My paternal grandparents came from Hui’ An, Fujian. Isolated from the mainland, Hui’ An still retains characteristics of a minority group in China: the women’s clothing are unique and more reminiscent of clothing from Indo-China. The Hui’ An people are nominally Han Chinese. They are a coastal people, fishing and harvesting/farming oysters as part of their livelihood. At the same time, the women folk work at granite mines. Still deeply patriarchal, Hui’An society has women working at the coast and at the workshops while men idle away at tea houses. As a result, the women are tough, resilient and innovative.
I saw these traits in my grandmother who single-handedly brought up ten children while my grandfather worked as a truck driver. She worked as a hawker, cooking beef noodles (with her unique recipes), rearing pigs (after World War II) and then becoming a housewife. She never gave up. Life, then, was poor. They were simply living from day to day. Somehow, they managed to send my dad to university.

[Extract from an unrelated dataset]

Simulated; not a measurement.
{"material": "Immm Rb₂PtS₂(001) on I4/mmm Ba₄Sb₂O(001)", "family": "junctions of semiconductors and insulators", "design": {"substrate": "Ba4Sb2O", "film": "Rb2PtS2", "fit": 1}, "method": "One abrupt interface between two stoichiometric slabs in vacuum, at 0 K, with the film strained to the substrate. Indices are on the axes of each space group's standard setting. Each crystal was relaxed beforehand in r²SCAN+rVV10 in VASP. The learned potential PET-MAD ranked its faces and endings, and with D3 chose the arrangement, and but for magnetic metals and some other magnets set the film's thinning and inner displacements and each slab's far face, which DFT holds as they are. r²SCAN+rVV10 in our DFT code (PAW, 480 eV, dipole correction) relaxed up to 6 Å on each side of the interface, and the same atoms of each slab alone, for up to three pairs of endings. The values are those of the pair with the highest work of separation less the cost of its two cuts, which is the potential's less what the bare slabs gain in DFT. Band edges are those of the unstrained bulk crystals in HSE06, plus any spin–orbit shift from r²SCAN in VASP, lined up by the atoms' potentials in each slab's middle, and followed to the interface along any field there.", "check_against_measurements": {"summary": "The valence offsets were compared with published measurements on 103 pairs, whatever face was measured, and the conduction offsets on 40, many of them derived from measured gaps. They were 0.91 and 0.93 eV off (root mean square). Half of the valence offsets were within 0.38 eV, but 19 missed by over 1 eV, and the worst by 3.9 eV. Sorted afterwards, those with a face that is said to be made neutral by a partly filled plane, or with a warning of a field, did no better than predicting no change, and those with a gap of over 6 eV were about 1.2 eV off. The work and the dipole are unchecked. About a fifth of the library was added after this comparison: most of its magnets, ordered alloys and semimetals, every crystal of over 24 atoms, and those with Pr, Nd or a noble gas.", "properties": {"valence offset": {"bar": "missed, with a mean error in a change of 0.92 eV, against a bar of 0.35 and 1.76 for predicting no change", "least_change_taken_as_resolved": "0.95 eV"}, "conduction offset": {"bar": "missed, with a mean error in a change of 0.70 eV, against a bar of 0.35 and 1.42 for predicting no change", "least_change_taken_as_resolved": "0.95 eV"}}}, "known_limit": "Our DFT code often warns that a k-mesh, which is shifted off Γ, lacks the crystal's symmetry. For 107 bulk crystals with that warning, the HSE06 gaps were within 0.1 eV of VASP's. Its effect on the slabs is untested.", "warnings": ["Nothing tests how far the two crystals would react in time, or whether this interface could be grown. Other faces, endings or oxygen contents can give very different values."], "caution": "Some of these results are doubtful; see the notes after them.", "substrate": {"formula": "Ba4Sb2O", "space_group": "I4/mmm", "lattice_lengths_A": [5.251, 5.251, 18.231], "face": "(001)", "cells_in_the_ending": 1, "outer_planes_before_relaxing": "Ba, Sb at 0.6 Å", "on_the_relaxed_bare_face": "each element's outermost atom lies at a depth of 0.0 Å for Ba, 0.5 Å for Sb and 2.6 Å for O", "hse06_gap_eV": 0.96, "r2scan_rvv10_gap_without_spin_orbit_coupling_eV": 0.91, "spin_orbit_coupling_included": true, "bare_ionisation_energy_eV": 3.52, "bare_electron_affinity_eV": 2.56}, "film": {"formula": "Rb2PtS2", "space_group": "Immm", "lattice_lengths_A": [3.641, 7.262, 9.792], "face": "(001)", "cells_in_the_ending": 1, "outer_planes_before_relaxing": "Rb, PtS₂ at 1.9 Å", "on_the_relaxed_bare_face": "each element's outermost atom lies at a depth of 0.0 Å for Rb, 1.5 Å for Pt and 1.6 Å for S", "note": "The lattice lengths are the unstrained crystal's, and the bare levels the strained film's.", "hse06_gap_eV": 2.41, "r2scan_rvv10_gap_without_spin_orbit_coupling_eV": 1.5, "spin_orbit_coupling_included": true, "bare_ionisation_energy_eV": 2.56, "bare_electron_affinity_eV": 0.15}, "fit": "2 cells of Rb₂PtS₂(001) on 2 of Ba₄Sb₂O(001), with [100] along [1-10], in 55.2 Å² and 92 atoms; the film is strained by +2.3% and +2.0% in the plane and −1.0% along its normal", "values": {"valence_offset_eV": -1.61, "conduction_offset_eV": -0.15, "work_of_separation_J_per_m2": 0.53, "shortest_distance_across_A": 3.21, "interface_dipole_eV": -2.57, "alignment": "staggered (type II), with the lower conduction edge in Rb₂PtS₂ and the higher valence edge in Ba₄Sb₂O"}, "standard_errors": {}, "definitions": {"valence_offset_eV": "The film's valence edge less the substrate's.", "conduction_offset_eV": "The film's conduction edge less the substrate's.", "work_of_separation_J_per_m2": "The energy to part the interface into two relaxed slabs, with the film still strained.", "shortest_distance_across_A": "The shortest distance between an atom of the substrate and one of the film.", "interface_dipole_eV": "How far joining raises the film's levels against the substrate's, from where a common vacuum level puts them."}, "search": ["the learned potential PET-MAD, with D3's dispersion, relaxed 32 placings, and has a work of separation of 0.55 J/m² for this one", "Ba₄Sb₂O ends, before relaxing and in one cell of its face, in Ba, Sb at 0.6 Å", "Rb₂PtS₂ ends, before relaxing and in one cell of its face, in Rb, PtS₂ at 1.9 Å"], "other_endings": [], "bonding": "shortest distance across 3.21 Å (S–Ba, the film's atom first); contacts within 1.17 times their covalent radii and 0.7 Å of both atoms' shortest: S–Ba 3.6 per nm² at 3.21–3.38 Å, Pt–Ba 3.6 per nm² at 3.47–3.48 Å, Rb–Ba 7.3 per nm² at 3.70–3.85 Å, Rb–Sb 7.3 per nm² at 3.73–3.90 Å", "structure": {"cell_A": [[5.251, 5.251, 0.0], [-5.251, 5.251, 0.0], [0.0, 0.0, 64.0]], "symbols": "Ba Sb Ba Ba O Sb Ba Ba Sb Ba Ba O Sb Ba Ba Sb Ba Ba O Sb Ba Ba Sb Ba Ba O Sb Ba Ba Sb Ba Ba O Sb Ba Ba Sb Ba Ba O Sb Ba Rb Pt S S Rb Rb Pt S S Rb Rb Pt S S Rb Rb Pt S S Rb Rb Pt S S Rb Rb Pt S S Rb Rb Pt S S Rb Rb Pt S S Rb Rb Pt S S Rb Rb Pt S S Rb", "substrate_atoms": 42, "positions_from_the_learned_potential_A": [[-0.0, 0.0, 7.31], [-2.62, 7.88, 7.87], [-2.63, 5.25, 10.29], [0.0, 2.63, 10.29], [-5.25, 5.25, 9.94], [2.63, 2.63, 12.93], [0.0, 0.0, 13.53], [2.63, 2.63, 16.43], [-0.0, 10.5, 17.03], [0.0, 2.63, 19.53], [-2.63, 5.25, 19.53], [2.63, 2.63, 19.53], [0.0, 0.0, 22.04], [2.63, 2.63, 22.64], [-0.0, 10.5, 25.54], [2.63, 2.63, 26.14], [-2.69, 5.29, 28.75], [-0.01, 2.57, 28.61], [0.0, 10.5, 28.2], [-2.6, 7.85, 31.24], [-0.7, 0.72, 32.8], [-0.0, 5.25, 7.31], [-2.62, 2.63, 7.87], [2.62, 5.25, 10.29], [0.0, 7.88, 10.29], [0.01, 5.25, 9.94], [-2.63, 2.63, 12.93], [0.0, 5.25, 13.53], [2.63, 7.88, 16.43], [-0.0, 5.25, 17.03], [0.0, 7.88, 19.53], [2.63, 5.25, 19.53], [2.63, 7.88, 19.53], [0.0, 5.25, 22.04], [-2.63, 2.63, 22.64], [-0.0, 5.25, 25.54], [2.63, 7.88, 26.14], [2.68, 5.27, 28.61], [-0.04, 7.95, 28.75], [0.04, 5.21, 28.9], [2.52, 7.98, 31.1], [0.22, 5.04, 31.5], [0.29, 7.58, 56.69], [2.91, 4.95, 55.1], [0.05, 10.45, 55.11], [3.16, 7.34, 55.11], [0.29, 7.58, 53.17], [4.22, 6.27, 52.08], [1.6, 8.89, 50.21], [1.36, 6.51, 50.22], [-0.79, 8.65, 50.22], [4.22, 6.27, 48.38], [0.28, 7.58, 47.21], [2.91, 4.95, 45.37], [0.05, 10.45, 45.37], [3.15, 7.34, 45.37], [0.29, 7.58, 43.53], [4.22, 6.27, 42.36], [1.6, 8.89, 40.52], [1.36, 6.51, 40.52], [-0.79, 8.65, 40.52], [4.21, 6.28, 38.71], [0.34, 7.53, 37.56], [2.92, 4.94, 35.63], [-5.19, 5.19, 35.8], [-2.07, 2.07, 35.5], [0.18, 7.69, 34.03], [-2.33, 4.96, 56.69], [0.29, 2.33, 55.1], [-2.58, 7.82, 55.11], [0.53, 4.71, 55.11], [-2.34, 4.96, 53.17], [1.6, 3.64, 52.08], [-1.03, 6.27, 50.21], [-1.27, 3.88, 50.22], [-3.41, 6.02, 50.22], [1.6, 3.64, 48.38], [-2.34, 4.96, 47.21], [0.29, 2.33, 45.37], [-2.58, 7.82, 45.37], [0.53, 4.71, 45.37], [-2.34, 4.96, 43.53], [1.6, 3.64, 42.36], [-1.03, 6.27, 40.52], [-1.27, 3.88, 40.52], [-3.41, 6.02, 40.52], [1.59, 3.65, 38.74], [-2.28, 4.93, 37.56], [0.31, 2.33, 35.63], [-2.58, 7.84, 35.86], [0.57, 4.69, 35.37], [-2.44, 5.06, 34.04]], "relaxed_positions_A": [[-0.0, 0.0, 7.31], [-2.62, 7.88, 7.87], [-2.63, 5.25, 10.29], [0.0, 2.63, 10.29], [-5.25, 5.25, 9.94], [2.63, 2.63, 12.93], [0.0, 0.0, 13.53], [2.63, 2.63, 16.43], [0.0, 10.5, 17.03], [0.0, 2.63, 19.53], [-2.63, 5.25, 19.53], [2.63, 2.63, 19.53], [0.0, 0.0, 22.04], [2.63, 2.63, 22.64], [0.0, 10.5, 25.54], [2.63, 2.63, 26.14], [-2.69, 5.29, 28.72], [-0.01, 2.56, 28.59], [0.0, 10.5, 28.19], [-2.6, 7.85, 31.28], [-0.71, 0.71, 32.79], [-0.0, 5.25, 7.31], [-2.62, 2.63, 7.87], [2.62, 5.25, 10.29], [0.0, 7.88, 10.29], [0.01, 5.25, 9.94], [-2.63, 2.63, 12.93], [0.0, 5.25, 13.53], [2.63, 7.88, 16.43], [0.0, 5.25, 17.03], [0.0, 7.88, 19.53], [2.63, 5.25, 19.53], [2.63, 7.88, 19.53], [0.0, 5.25, 22.04], [-2.63, 2.63, 22.64], [0.0, 5.25, 25.54], [2.63, 7.88, 26.14], [2.69, 5.26, 28.59], [-0.04, 7.95, 28.72], [0.03, 5.22, 28.88], [2.53, 7.98, 31.13], [0.18, 5.07, 31.39], [0.31, 7.58, 56.72], [2.93, 4.95, 55.13], [0.06, 10.44, 55.14], [3.17, 7.33, 55.14], [0.3, 7.58, 53.2], [4.24, 6.26, 52.11], [1.61, 8.89, 50.24], [1.37, 6.5, 50.25], [-0.77, 8.64, 50.25], [4.24, 6.26, 48.4], [0.3, 7.58, 47.24], [2.93, 4.95, 45.4], [0.06, 10.44, 45.4], [3.17, 7.33, 45.4], [0.3, 7.58, 43.56], [4.24, 6.26, 42.39], [1.61, 8.89, 40.55], [1.37, 6.5, 40.55], [-0.77, 8.64, 40.55], [4.23, 6.27, 38.7], [0.34, 7.53, 37.57], [2.93, 4.94, 35.69], [-5.18, 5.18, 35.8], [-2.07, 2.07, 35.56], [0.18, 7.68, 34.01], [-2.32, 4.95, 56.72], [0.3, 2.32, 55.13], [-2.57, 7.82, 55.14], [0.54, 4.71, 55.14], [-2.32, 4.95, 53.2], [1.61, 3.64, 52.11], [-1.01, 6.26, 50.24], [-1.25, 3.88, 50.25], [-3.4, 6.02, 50.25], [1.61, 3.64, 48.4], [-2.33, 4.95, 47.24], [0.3, 2.32, 45.4], [-2.57, 7.82, 45.4], [0.54, 4.71, 45.4], [-2.33, 4.95, 43.56], [1.61, 3.64, 42.39], [-1.01, 6.26, 40.55], [-1.25, 3.88, 40.55], [-3.4, 6.02, 40.55], [1.59, 3.65, 38.74], [-2.28, 4.92, 37.57], [0.32, 2.33, 35.69], [-2.58, 7.83, 35.88], [0.56, 4.69, 35.53], [-2.42, 5.07, 34.01]], "largest_force_eV_per_A": 0.057}, "notes_on_the_results": {"warnings": ["The joined cell has rearranged, moving an atom of Ba in Ba₄Sb₂O by 1.4 Å, and another search could end elsewhere.", "The crystals have begun to react or mix, and the values include that. These atoms have lost at least half of their shortest bonds to their own crystal, and are bonded to the other: 1 Ba of Ba₄Sb₂O (from O to S)."]}, "run_times": ["structure search with the learned potential PET-MAD and D3 (92 atoms): 113 s on 16 vCPUs (AMD EPYC).", "r²SCAN+rVV10 potentials and edges of a bulk crystal in our DFT code, 2 runs (5 to 7 atoms): 7 to 21 s each on 16 vCPUs (AMD EPYC, Intel Xeon).", "HSE06 band edges of a bulk crystal in our DFT code, 2 runs (5 to 7 atoms): 7 to 13 s each on 16 vCPUs (AMD EPYC).", "r²SCAN+rVV10 relaxation of a slab in our DFT code, 3 runs (42 to 92 atoms): 35 to 229 s each on 16 vCPUs (Intel Xeon).", "r²SCAN+rVV10 single point of a slab in our DFT code, 3 runs (42 to 92 atoms): 59 to 237 s each on 16 vCPUs (Intel Xeon)."]}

When it comes to my writing, especially in my young adult stories set in the Oysters, Pearls and Magic world, I find myself writing about her: my great grandmother. Perhaps she is talking to me unconsciously. Perhaps I am also looking for my roots, my heritage. Before I read more about the Hui’ An people, I wrote about a people, descended from Earth colonists, whose women were called “Daughters of the Sea”. They farmed oysters, the women doing most of the work. Then one day, I chanced upon an article about the Hui’ An women who call themselves “Daughters of the Sea”. Imagine the shivers up my back when I read that. More so when it came to the oysters. More synchronicity happened in Path of Kindness, when the character becomes a herbalist and physician. All this before I knew more about my great grandmother. They have been part of me all the time.
These experiences teach me that, as diasporic Chinese, we are constantly seeking, searching and piecing together the memories (ancestral and recent) that make up what we know about our ancestors. My grandparents hailed from Guangzhou, Fujian and Shanghai. My paternal grandmother’s family had already settled in Singapore for a couple of generations before she met my Shanghainese grandfather. Writing for me is a journey, a journey of “Who am I?” and “What am I?”.
How do all these add up to my writing in genre? My ancestors’ voices are real. They will come forth in my fiction. I write because I remember them. I write because I remember them and hope that the memories continue.
So, gentle readers, how do you listen to your ancestors? What would you do?